Wednesday, May 13, 2015

Review: The Worst Cocktail Day

A little something different for you this evening, friends. I don't normally skew into reviewing other peoples' writing; after all, those people get published, and I do this just as a hobby. But my wife sent this to me earlier today and I nearly had a stroke at my desk.

Did you know it was World Cocktail Day today? Despite my obvious interest, I had absolutely no clue, being not only generally oblivious to the date but also a committed hater of fake holidays. (And anyway, if you're going to celebrate a cocktail-themed holiday, why the fuck wouldn't it be it Repeal Day?) Fortunately we have David Holloway, writing at AL.com, to tell us all about it.
Today is World Cocktail Day and I can hear many of you muttering under your breath reading this space you thought everyday was World Cocktail Day.
You can practically fucking hear him chortling as he writes this. Not off to a good start.
You can celebrate accordingly but I know how I plan to mark the occasion; more on that in a minute. 
Okay, I'm sure you've got some good options lined up! Maybe we'll get some historical gems: a Sazerac, a Sidecar, a Martinez, something special and authentic...
A cocktail is defined as "any generic alcoholic mixed drink, cocktail may mean any beverage that contains two or more ingredients if at least one of them contains alcohol."
That can mean just about anything and rightly does.
...Not promising, David. Cocktails should be special! "Just about anything" doesn't cut it.
You never know when somebody will ask me a question about a Fuel-Injected Sidecar Cocktail and I better know the answer. 
I... wait, what? First of all, that sounds like a horrid shot-of-the-week that some hungover college town bartender cobbled together after reading the back of a discount-rack cocktail guide. Second, do you own and manage a bar that you forgot to mention? Do people actually ask you shit like this? Are you that desperate for friends? Is that why you seem so desperate to "mark the occasion"?
...the adult libation of choice for me will most likely be a variation of a classic drink made popular by one of the great movie spies of all time.
Oh no. No, no, no no no no no...
James Bond's drink of choice (at least the early Bond played by Sean Connery) was a vodka martini.
God dammit, David! A vodka martini? That faux-sophisticated bastardization of a real, proper cocktail? Let's get one thing straight: a "vodka martini" is not a Martini. Neither gin nor vermouth are optional. Granted, they take a little care to assemble, but together they make for one of the most sublime cocktails around, one which has quite rightly lasted for over a hundred years. Why would you mess with that, David?
I fell for them straight off. But it wasn't until I discovered the dirty version of that iconic ligation that I really fell for them.

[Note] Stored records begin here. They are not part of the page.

Calculated properties

| Compound | Theory | Remark | Result |
|---|---|---|---|
| Pm-3m YMg(110) on I-42m NiSi3P4(102) | r²SCAN+rVV10 with HSE06 band edges | this method failed a lab check: a barrier's change between two metals on one substrate | n-SBH 0.39 eV; p-SBH 0.52 eV |
| HfRh3/AlAs(110) Schottky contact | r²SCAN with HSE06 band edges | this method failed its lab check | n-SBH 0.98 eV; p-SBH 1.01 eV |
| P63/mmc TiSe(10-10) on I4/mmm Sr4As2O(001) | r²SCAN+rVV10 with HSE06 band edges | this method failed a lab check: a barrier's change between two metals on one substrate | n-SBH 0.40 eV; p-SBH 1.35 eV |
| fcc Ag(110) on top of hexagonal SrP(10-10) | r²SCAN+rVV10 with HSE06 band edges | this method failed a lab check: a barrier's change between two metals on one substrate | n-SBH 0.74 eV; p-SBH 0.40 eV |
| cubic Nb3Pt(100) on top of tetragonal CaHI(001) | r²SCAN+rVV10 with HSE06 band edges | this method failed a lab check: a barrier's change between two metals on one substrate | n-SBH 0.68 eV; p-SBH 3.24 eV |
| amorphous Tm0.6Ga0.4O1.5 on InGaAs2 | r²SCAN with hybrid band edges | a learned potential made the glass; this method failed its lab check; 4f levels left out | conduction band offset of the insulator with respect to the semiconductor 2.121 eV; valence band offset of the semiconductor with respect to the insulator 2.596 eV |
| fluorite-type CaF2(111)/Li(110) interface | r²SCAN+rVV10 with HSE06 band edges | - | n-SBH 1.78 eV |
| D022 NbGa3(001) on top of tetragonal Ba3In2O6(001) | r²SCAN+rVV10 with HSE06 band edges | this method failed a lab check: a barrier's change between two metals on one substrate | n-SBH -0.45 eV; p-SBH 2.57 eV |
| WN/ZnO(0001) Schottky contact | r²SCAN with HSE06 band edges | this method failed its lab check | n-SBH 0.09 eV; p-SBH 2.41 eV |
| Nb6C5/CdSe(10-10) Schottky contact | r²SCAN with HSE06 band edges | this method failed its lab check | n-SBH -0.15 eV; p-SBH 1.56 eV |
| Ti2Cu3/InAlAs2(110) Schottky contact | r²SCAN with HSE06 band edges | this method failed its lab check | n-SBH 0.16 eV; p-SBH 1.20 eV |
| HfO2(110) (polar orthorhombic hafnia type)/Ba(110) interface | r²SCAN+rVV10 with HSE06 band edges | - | n-SBH 1.48 eV |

ARE YOU FUCKING KIDDING ME?

The Dirty Martini is a martini in which the bartender adds a healthy dose of the olive juice to mix to make it extra special.

(ಠ_ಠ) OH YES. "EXTRA SPECIAL".

I once ordered a dirty martini in a bar in New Orleans and the bartender asked me if I wanted it Britney dirty or Madonna dirty. I went for the Madonna version.
OH HAHA, HAHA, HAHA. SUCH FUNNY. It's funny because Madonna is so dirty, and also because a dirty martini is like drinking a salt lick! Especially when you make it like this:
...1 fluid ounce brine from olive jar...
A whole fucking ounce? GODDAMNIT DAVID WHY ლ(ಠ益ಠ)ლ
So to be the best host you can be how about pouring some extra olive juice into a small glass and serving it with the drink so that your guest can add more if they desire? And if it's me, I will most likely do just that.
How about no, because that is not a thing that ANY human with even a rudimentary set of taste buds would EVER WANT. That's fucking ENOUGH out of you, David. Go sit in the goddamned corner and eat a garnish tray of olives. You deserve it. Afterwards if you're good we'll let you suckle the bar mats. I'm sure you'll give us another 2,000-word masterpiece out of the experience.

Do me a favor, folks. Listen to nothing this man says about this or any other topic. Do not drink a dirty "martini", ever. It is a garbage drink for garbage people, people such as David. Grab a cocktail book, pick a page at random, and make that. You will have a better World Cocktail Day, I guarantee it.

Next year, let's show him how it's done.